* EXERCISE DESCRIPTION
The listing below must be given again in full, exactly.

** SOURCE DATA follows **

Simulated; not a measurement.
{"formula": "Eu2OsH6", "space_group": "Fm-3m", "property": "magnetic ground state among collinear orders", "method": {"name": "r²SCAN", "program": "dft", "known_error": "On compounds whose moments are Eu's in our tests, it told rightly whether a magnet has a net moment or is an antiferromagnet in 40 of 65, gave a net moment to 25 of the 51 antiferromagnets, and gave moments to all 6 that have no magnetic order. Its competing phases and elements may have used any of our builds. Put on one zero, their energies agreed within 0.13 meV per atom in nine of ten, but about one magnetic run in fifty ended in another state."}, "notes": ["The moments are spins alone, and a site's is that within a sphere whose radius is about 0.4 of its atom's shortest bond.", "The values with spin–orbit coupling rest on a further run, with no atom moved and the spins started along c. All the others leave it out.", "r²SCAN can make the volume of a compound of divalent Eu 5% too small.", "r²SCAN puts europium's filled 4f states too high, so the real gap may be much wider than r²SCAN's.", "The ground state's two gaps alone don't show whether spin–orbit coupling has inverted the bands.", "With spin–orbit coupling a gap in r²SCAN is usually too narrow, unless the bands are inverted, so it needn't be nearer the real one than the gap without."], "caution": "Some of these results are doubtful; see the notes after them.", "values": {"magnetic_order": "ferromagnetic", "kind_of_order_is_decided_in_this_method": true, "net_moment_μB_per_formula_unit": 14.0, "magnetisation_T": 1.55, "site_moments_μB": {"Eu": 6.77, "Os": -0.04}, "with_spin_orbit": {"sizes_of_spin_moments_μB": {"Eu": 6.74}, "net_spin_moment_μB_per_formula_unit": 13.95}, "without_it_on_the_same_k_points": {"sizes_of_spin_moments_μB": {"Eu": 6.77}, "net_spin_moment_μB_per_formula_unit": 14.0}, "list_of_orders": [{"order": "parallel spins", "energy_meV_per_magnetic_atom": 0}, {"order": "spins opposed in 1/6 of the Eu–Eu pairs at 3.75 Å", "energy_meV_per_magnetic_atom": 8.3}, {"order": "spins opposed in half of the Eu–Eu pairs at 3.75 Å", "energy_meV_per_magnetic_atom": 14.6}, {"order": "spins opposed in 1/3 of the Eu–Eu pairs at 3.75 Å", "energy_meV_per_magnetic_atom": 15.9}, {"order": "spins opposed in all of the Eu–Eu pairs at 3.75 Å", "energy_meV_per_magnetic_atom": 22}]}, "structure": {"cell": {"a": 7.501}, "sites": [["Eu", "8c", 0.25, 0.25, 0.25], ["Os", "4a", 0, 0, 0], ["H", "24e", 0.2302, 0, 0]], "relaxed_in": "r²SCAN", "starting_structure": "a calculated one, made by putting other elements into a structure from the Materials Project or the Crystallography Open Database and relaxing it with the learned potential PET-OMat"}, "ground_state": {"method": "r²SCAN", "program": "dft", "energy_above_hull_meV_per_atom": 0}, "notes_on_the_results": {"notes": ["By their coarse meshes of k-points, the list's energies can be several meV off.", "This is the lowest state found from seven collinear starts. The list's distances and energies, per Eu, are from rougher runs with fewer k-points, on the structure relaxed from parallel spins. With the two compared states relaxed and with the full k-points, the best other state of short period (spins opposed in 1/3 of the pairs at 3.75 Å) lies 15.7 meV per Eu higher. An order that turns over less often, as with two layers up and two down, or unevenly, as with one spin in four, lies closer to parallel spins, at +8.3 meV per Eu with the full k-points, but isn't counted as the best other state. At least one more order whose period is longer than the shortest in its direction lies closer too, and isn't counted either. The list leaves out further states, from +19.7 up."]}}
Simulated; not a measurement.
{"formula": "RbK2ZnF6", "space_group": "P2_1/c", "property": "magnetic ground state among collinear orders", "method": {"name": "r²SCAN", "program": "dft", "known_error": "On oxides and halides that come out as metals without a U in our tests, it told rightly whether a magnet has a net moment or is an antiferromagnet in 25 of 44, and gave moments to 32 of 38 that have no magnetic order. Its competing phases and elements may have used any of our builds. Put on one zero, their energies agreed within 0.13 meV per atom in nine of ten, but about one magnetic run in fifty ended in another state."}, "notes": ["The moments are spins alone, and a site's is that within a sphere whose radius is about 0.4 of its atom's shortest bond.", "A label such as F1 counts that element's sites, in the structure's order.", "Without a U, r²SCAN can turn an insulating oxide or halide with moments into a metal.", "r²SCAN can give a metal moments that are too large, or that the real one lacks, and can choose the wrong order."], "caution": "Some of these results are doubtful; see the notes after them.", "values": {"magnetic_order": "ferromagnetic", "kind_of_order_is_decided_in_this_method": false, "net_moment_μB_per_formula_unit": 1.0, "magnetisation_T": 0.068, "site_moments_μB": {"Zn": 0.29, "F1": 0.12, "F2": 0.06, "F3": 0.16}, "spin_polarisation_at_fermi_level_percent": -100, "whole_band_gap_of_the_insulating_spin_eV": 6.75, "list_of_orders": [{"order": "parallel spins", "energy_meV_per_magnetic_atom": 0}, {"order": "spins opposed in none of the Zn–Zn pairs at 6.12 Å, all at 6.14 Å and none at 6.52 Å", "energy_meV_per_magnetic_atom": 0.7}, {"order": "spins opposed in all of the Zn–Zn pairs at 6.12 Å, half at 6.14 Å and all at 6.52 Å", "energy_meV_per_magnetic_atom": 0.8}, {"order": "spins opposed in none of the Zn–Zn pairs at 6.12 Å, half at 6.14 Å and none at 6.52 Å", "energy_meV_per_magnetic_atom": 1.8}]}, "structure": {"cell": {"a": 6.122, "b": 6.518, "c": 10.412, "beta": 124.34}, "sites": [["Rb", "2a", 0, 0, 0], ["K", "4e", 0.2192, 0.053, 0.7419], ["Zn", "2d", 0.5, 0, 0.5], ["F", "4e", 0.2077, 0.165, 0.4635], ["F", "4e", 0.2574, 0.7461, 0.9157], ["F", "4e", 0.4116, 0.0663, 0.2998]], "relaxed_in": "r²SCAN", "starting_structure": "a calculated one from the Alexandria database"}, "ground_state": {"method": "r²SCAN", "program": "dft", "energy_above_hull_meV_per_atom": 28}, "notes_on_the_results": {"notes": ["By their coarse meshes of k-points, the list's energies can be several meV off.", "The polarisation is averaged over about 0.1 eV, and is negative since it favours the minority spin.", "The magnetic order is undecided, since the lowest states are too close to rank with confidence. One of them has opposed spins and no net moment, and the values are for another.", "This is the lowest state found from nine collinear starts. The list's distances and energies, per Zn, are from rougher runs with fewer k-points, on the structure relaxed from parallel spins. With the full k-points, and relaxed only where that promised a gain, the best other state lies 0.7 meV per Zn higher. The list leaves out further states, from +10.1 up.", "It is a half-metal, with its gap in the majority spin."]}}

** End of SOURCE DATA **

* RESULT OF THE EXERCISE
Simulated; not a measurement.
{"formula": "Eu2OsH6", "space_group": "Fm-3m", "property": "magnetic ground state among collinear orders", "method": {"name": "r²SCAN", "program": "dft", "known_error": "On compounds whose moments are Eu's in our tests, it told rightly whether a magnet has a net moment or is an antiferromagnet in 40 of 65, gave a net moment to 25 of the 51 antiferromagnets, and gave moments to all 6 that have no magnetic order. Its competing phases and elements may have used any of our builds. Put on one zero, their energies agreed within 0.13 meV per atom in nine of ten, but about one magnetic run in fifty ended in another state."}, "notes": ["The moments are spins alone, and a site's is that within a sphere whose radius is about 0.4 of its atom's shortest bond.", "The values with spin–orbit coupling rest on a further run, with no atom moved and the spins started along c. All the others leave it out.", "r²SCAN can make the volume of a compound of divalent Eu 5% too small.", "r²SCAN puts europium's filled 4f states too high, so the real gap may be much wider than r²SCAN's.", "The ground state's two gaps alone don't show whether spin–orbit coupling has inverted the bands.", "With spin–orbit coupling a gap in r²SCAN is usually too narrow, unless the bands are inverted, so it needn't be nearer the real one than the gap without."], "caution": "Some of these results are doubtful; see the notes after them.", "values": {"magnetic_order": "ferromagnetic", "kind_of_order_is_decided_in_this_method": true, "net_moment_μB_per_formula_unit": 14.0, "magnetisation_T": 1.55, "site_moments_μB": {"Eu": 6.77, "Os": -0.04}, "with_spin_orbit": {"sizes_of_spin_moments_μB": {"Eu": 6.74}, "net_spin_moment_μB_per_formula_unit": 13.95}, "without_it_on_the_same_k_points": {"sizes_of_spin_moments_μB": {"Eu": 6.77}, "net_spin_moment_μB_per_formula_unit": 14.0}, "list_of_orders": [{"order": "parallel spins", "energy_meV_per_magnetic_atom": 0}, {"order": "spins opposed in 1/6 of the Eu–Eu pairs at 3.75 Å", "energy_meV_per_magnetic_atom": 8.3}, {"order": "spins opposed in half of the Eu–Eu pairs at 3.75 Å", "energy_meV_per_magnetic_atom": 14.6}, {"order": "spins opposed in 1/3 of the Eu–Eu pairs at 3.75 Å", "energy_meV_per_magnetic_atom": 15.9}, {"order": "spins opposed in all of the Eu–Eu pairs at 3.75 Å", "energy_meV_per_magnetic_atom": 22}]}, "structure": {"cell": {"a": 7.501}, "sites": [["Eu", "8c", 0.25, 0.25, 0.25], ["Os", "4a", 0, 0, 0], ["H", "24e", 0.2302, 0, 0]], "relaxed_in": "r²SCAN", "starting_structure": "a calculated one, made by putting other elements into a structure from the Materials Project or the Crystallography Open Database and relaxing it with the learned potential PET-OMat"}, "ground_state": {"method": "r²SCAN", "program": "dft", "energy_above_hull_meV_per_atom": 0}, "notes_on_the_results": {"notes": ["By their coarse meshes of k-points, the list's energies can be several meV off.", "This is the lowest state found from seven collinear starts. The list's distances and energies, per Eu, are from rougher runs with fewer k-points, on the structure relaxed from parallel spins. With the two compared states relaxed and with the full k-points, the best other state of short period (spins opposed in 1/3 of the pairs at 3.75 Å) lies 15.7 meV per Eu higher. An order that turns over less often, as with two layers up and two down, or unevenly, as with one spin in four, lies closer to parallel spins, at +8.3 meV per Eu with the full k-points, but isn't counted as the best other state. At least one more order whose period is longer than the shortest in its direction lies closer too, and isn't counted either. The list leaves out further states, from +19.7 up."]}}
Simulated; not a measurement.
{"formula": "RbK2ZnF6", "space_group": "P2_1/c", "property": "magnetic ground state among collinear orders", "method": {"name": "r²SCAN", "program": "dft", "known_error": "On oxides and halides that come out as metals without a U in our tests, it told rightly whether a magnet has a net moment or is an antiferromagnet in 25 of 44, and gave moments to 32 of 38 that have no magnetic order. Its competing phases and elements may have used any of our builds. Put on one zero, their energies agreed within 0.13 meV per atom in nine of ten, but about one magnetic run in fifty ended in another state."}, "notes": ["The moments are spins alone, and a site's is that within a sphere whose radius is about 0.4 of its atom's shortest bond.", "A label such as F1 counts that element's sites, in the structure's order.", "Without a U, r²SCAN can turn an insulating oxide or halide with moments into a metal.", "r²SCAN can give a metal moments that are too large, or that the real one lacks, and can choose the wrong order."], "caution": "Some of these results are doubtful; see the notes after them.", "values": {"magnetic_order": "ferromagnetic", "kind_of_order_is_decided_in_this_method": false, "net_moment_μB_per_formula_unit": 1.0, "magnetisation_T": 0.068, "site_moments_μB": {"Zn": 0.29, "F1": 0.12, "F2": 0.06, "F3": 0.16}, "spin_polarisation_at_fermi_level_percent": -100, "whole_band_gap_of_the_insulating_spin_eV": 6.75, "list_of_orders": [{"order": "parallel spins", "energy_meV_per_magnetic_atom": 0}, {"order": "spins opposed in none of the Zn–Zn pairs at 6.12 Å, all at 6.14 Å and none at 6.52 Å", "energy_meV_per_magnetic_atom": 0.7}, {"order": "spins opposed in all of the Zn–Zn pairs at 6.12 Å, half at 6.14 Å and all at 6.52 Å", "energy_meV_per_magnetic_atom": 0.8}, {"order": "spins opposed in none of the Zn–Zn pairs at 6.12 Å, half at 6.14 Å and none at 6.52 Å", "energy_meV_per_magnetic_atom": 1.8}]}, "structure": {"cell": {"a": 6.122, "b": 6.518, "c": 10.412, "beta": 124.34}, "sites": [["Rb", "2a", 0, 0, 0], ["K", "4e", 0.2192, 0.053, 0.7419], ["Zn", "2d", 0.5, 0, 0.5], ["F", "4e", 0.2077, 0.165, 0.4635], ["F", "4e", 0.2574, 0.7461, 0.9157], ["F", "4e", 0.4116, 0.0663, 0.2998]], "relaxed_in": "r²SCAN", "starting_structure": "a calculated one from the Alexandria database"}, "ground_state": {"method": "r²SCAN", "program": "dft", "energy_above_hull_meV_per_atom": 28}, "notes_on_the_results": {"notes": ["By their coarse meshes of k-points, the list's energies can be several meV off.", "The polarisation is averaged over about 0.1 eV, and is negative since it favours the minority spin.", "The magnetic order is undecided, since the lowest states are too close to rank with confidence. One of them has opposed spins and no net moment, and the values are for another.", "This is the lowest state found from nine collinear starts. The list's distances and energies, per Zn, are from rougher runs with fewer k-points, on the structure relaxed from parallel spins. With the full k-points, and relaxed only where that promised a gain, the best other state lies 0.7 meV per Zn higher. The list leaves out further states, from +10.1 up.", "It is a half-metal, with its gap in the majority spin."]}}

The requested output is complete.